Take this collar, for example. It’s an old SportDOG 1875 I’ve had since 2012 or so. It is, like its owner, well used, but still kicking. 

You may notice there’s a quail feather stuck to it. That feather is not a prop. I didn’t place it there for the benefit of the photo. Scout’s honor, even though I was never a scout. You’ll just have to take my word for it. 

In fact, that feather has been stuck to that filthy old transmitter since the day I took the bird that feather came off of out of my oldest dog’s mouth, and then somehow, in the transfer of bird from mouth to hand to vest, smeared it on the transmitter, where an amalgamation of dog slobber, blood, and sweat (because on the southern plains more often than not you sweat, even in the late season) cemented it in place.

And that is where that feather, a breast feather off a late-season cock bird, stayed until this morning when I pulled it out of my gear closet to order a new antenna for the transmitter. 

Most of my hounds are fairly big-running dogs, which means GPS collars are the norm, so I usually reserved that old 1875 for training. Like its owner, it’s simple, reliable, and easy to understand (well, two out of three ‘aint bad for this owner...) which I found perfect for collar introduction and training. I’d take it on trips as a back-up, but never really had to use it. 

Until that is, my oldest setter started showing her age. Jenny’s never been a particularly big-running dog, and once she hit the age of nine, her range began shrinking in correlation with her fading eyesight and failing hearing. Runs became leisurely walks at something not quite as short as flusher range, but not too far off. I began feeling a little silly strapping a GPS collar on her, but I didn’t want to run her collar-less, either, so out came the old 1875. 

It was just what the doctor ordered. This past year was Jenny’s last official season before yard-dog retirement status, and due to an ACL injury to my young dog, Jenny had to carry the bulk of the late-season hunting duties. You can’t ask too much of an arthritic 10-year-old girl who’s half-blind and mostly deaf, so these late-season rambles weren’t so much hunts as they were glorified walks.

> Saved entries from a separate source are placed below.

DFT results

When MoNbAs3 (C2/m) is calculated with HISS, the electronic DOS in a window of about ±0.4 eV centered on the Fermi energy is 0.330 states/eV per atom.

We ran mBEEF on neutral V_{Nb} (site 2 of 3) in Zr3Nb3C2N4 (P4mm) (supercell of 48 atoms) and found that its electronic DOS in a window of about ±0.4 eV centered on the Fermi energy is 0.292 states/eV per atom.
Simulation summary

rhombohedral YInN₂ in R3̄m, neutral vacant Y site, 28-site supercell | WC | net magnetic moment of the simulation cell (spin only) 3 μB | max. atomic spin moment ms 0.280 μB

[harmonic transition-state theory on r2SCAN+rVV10//rev-vdW-DF2] reaction chain-C6* → CCCCC* + C* on Al/Sc-terminated Al3Sc(111), chain-C6: a chain of bare carbon atoms (remark: the same calculation in rev-vdW-DF2 missed its lab check on barriers; an adsorbed atom has sunk below the surface; the surface itself rearranges): log10 of the backward rate constant in s⁻¹ (300 °C, per site at unit coverages) = -3.7
[HSE06 (relaxed in HSE06)] amorphous gallium zinc oxide (5:1 Ga:Zn) with one O replaced by N, at an O site with original Ga–O bond lengths of 1.82, 1.84 and 1.95 Å, E_F at the CBM, referenced to ½N2 and ½O2 (remark: a learned potential made the glass; not checked against measurements, and a related check on crystals missed; one site in one model; may include the glass's own relaxation): formation energy (charge 0) = 4.56 eV, formation energy (charge -1) = 3.34 eV
[HSE06 on r2SCAN geometries] In-Ga-Zn oxide (amorphous, 5:1:3 metal atomic ratio), Zn atom (bonded to 4 O at 1.86 to 2.23 Å), non-defective cell, melt-quench realization 4 (remark: such values missed their lab check; a learned potential made the glass): quadrupole coupling C_Q of ⁶⁷Zn = 38.5 MHz
[LAK + Landauer transport] Zn at the (11-23)[1-100] symmetric tilt grain boundary in hcp Ru, substituting for Ru, 1.21 solute atoms per nm² (remark: the same calculation in r2SCAN missed its lab check on pure metals' clean boundaries; may not be converged): specific resistance added to the clean boundary's = -0.003 fΩ m², specific resistance = 0.654 fΩ m², mean electron reflection probability = 53.3 %, Landauer conductance per area = 0.8162 ×10¹⁵ S/m²
[ωB97M-V//r2SCAN+rVV10] amorphous AlOF, reaction Al* + 3 F* + Ga(NMe2)3(g) → Al vacancy + AlF2(NMe2)(g) + GaF(NMe2)2(g) at a top Al atom (originally bonded to 4 F and 2 O), in a rebuilt form of the surface, 1.39 nm² cell (remark: r2SCAN+rVV10 missed its lab check on which materials etch; one site of one small amorphous model): overall reaction energy per atom removed = 5.56 eV
[harmonic transition-state theory on rev-vdW-DF2] the reaction SiF2I2* → SiFI2* + F* on Si-terminated C49-TiSi2(021) (axes a < c < b) (remark: this method missed its lab check on barriers; the path may rise further; only an estimate, as no saddle converged): log10 of the forward rate constant in s⁻¹ (200 °C) = 6.3, log10 of the forward rate constant in s⁻¹ (300 °C) = 7.3, log10 of the forward rate constant in s⁻¹ (400 °C) = 8.1, log10 of the backward rate constant in s⁻¹ (300 °C, per site at unit coverages) = 1.8, log10 of the reaction probability per collision from the gas (300 °C) = -6.3
[CCSD(T)//ωB97X-D3(BJ)] the gas-phase dissociative electron attachment e⁻ + Si(SiH3)F2 → Si(SiH3)F + F⁻ (remark: not checked against measurements): thermochemical threshold energy at 0 K = 2.04 eV
[r2SCAN] reduced-density amorphous InGaZnO4 (ρ = 5.53 g cm⁻³), O atom (bonded to 1 In and 2 Ga; 3.62 Å from the defect) at interstitial H (charge +1; as a hydroxyl; nearest metals Zn at 2.3 Å, Ga at 2.4 Å, Zn at 2.8 Å, Zn at 2.9 Å and Zn at 3.1 Å) (remark: such values missed their lab check; a learned potential made the glass): quadrupole coupling C_Q of ¹⁷O = 4.76 MHz, field-gradient asymmetry η = 0.54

Still, we found a few birds, and a few birds are always enough to keep one old dog and one semi-old man happy. The recognized twilight of anything – life, friendship, love, bird dogs – is always bittersweet, and such were the days afield last season with Jenny.

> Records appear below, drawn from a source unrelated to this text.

1. ordered Ga<sub>2.5</sub>Al<sub>0.5</sub>N<sub>2</sub>Sb in P3m1, no. 156: BEEF-vdW E<sub>form</sub> -0.26 eV atom⁻¹
2. CaB2ZrS3O3 in P1: r2SCAN calculated energy gap 2.54 eV
3. CaGa2P2O7 in R32: r2SCAN (remark: without LO-TO splitting) highest Γ-point phonon frequency 1018 cm⁻¹
4. trivanadium silicide (V<sub>3</sub>Si) in P4/mmm, no. 123: AM05 calculated energy gap 0.00 eV; vs experimental value: V3Si (phase not stated): band gap = 0 eV (a metal, no gap)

Simulation summary

Within r²SCAN, KGa3 in I-4m2 is found to have a mean longitudinal optical phonon energy of 14 meV.
Sr3Ga2P4 in C2/c was studied in r²SCAN, where its mean longitudinal optical phonon energy equals 31 meV.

First-principles data

LDA run on C20H8Se2 (space group P21/c) (remark: doubtful: it includes the strain energy of another functional's geometry) finished: formation enthalpy = 0.21 eV/atom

And here’s where the cliché warning should probably kick in, because things are about to get schmaltzy...   

It was the last hunt of the season (no really, it was. This is not a cheap literary device...) which meant it was Jenny’s last hunt, period. I wanted to make it special, so we slipped across the border into a state that shall remain nameless (who am I kidding? It was Kansas...) and headed to a spot I knew I could always find a bird or two. 

The rest of the story? Well, the rest of the story is pure “Last bird on the last day of the last hunt” trope, so I won’t gin it up, but every damn word of it is true. Jenny – gimpy-legged, cloudy-eyed, stone-deaf Jenny – found me a covey, locked up like the still-stylish old lady she was, and I managed to shoot one cock bird on the rise. 

She found it, brought it back to me, and after admiring it I put it in my vest, not noticing that one slobbery, ragged breast feather that somehow transferred itself from my hand to the transmitter.

And that was it. We loaded up, went home, and I put that collar and transmitter back in my gear closet, where they and one hitchhiking feather stayed for the next six months. 

When I pulled them out of the closet this morning, I immediately noticed the feather, knew exactly where it came from and what it meant, and suddenly there I was back in a Kansas WIHA field; one old dog old dog and one semi-old man and a moment, all bound together by a wispy little feather. 

Life and memory sure do have a way of circling back on you, don’t they? I have a new pup now, and before too long she’ll be wearing that same collar. And that feather? Well, I peeled if off the transmitter, and it now resides on a corkboard in my office, pinned next to a photograph of Jenny. I’m sentimental that way. I figure you are, too.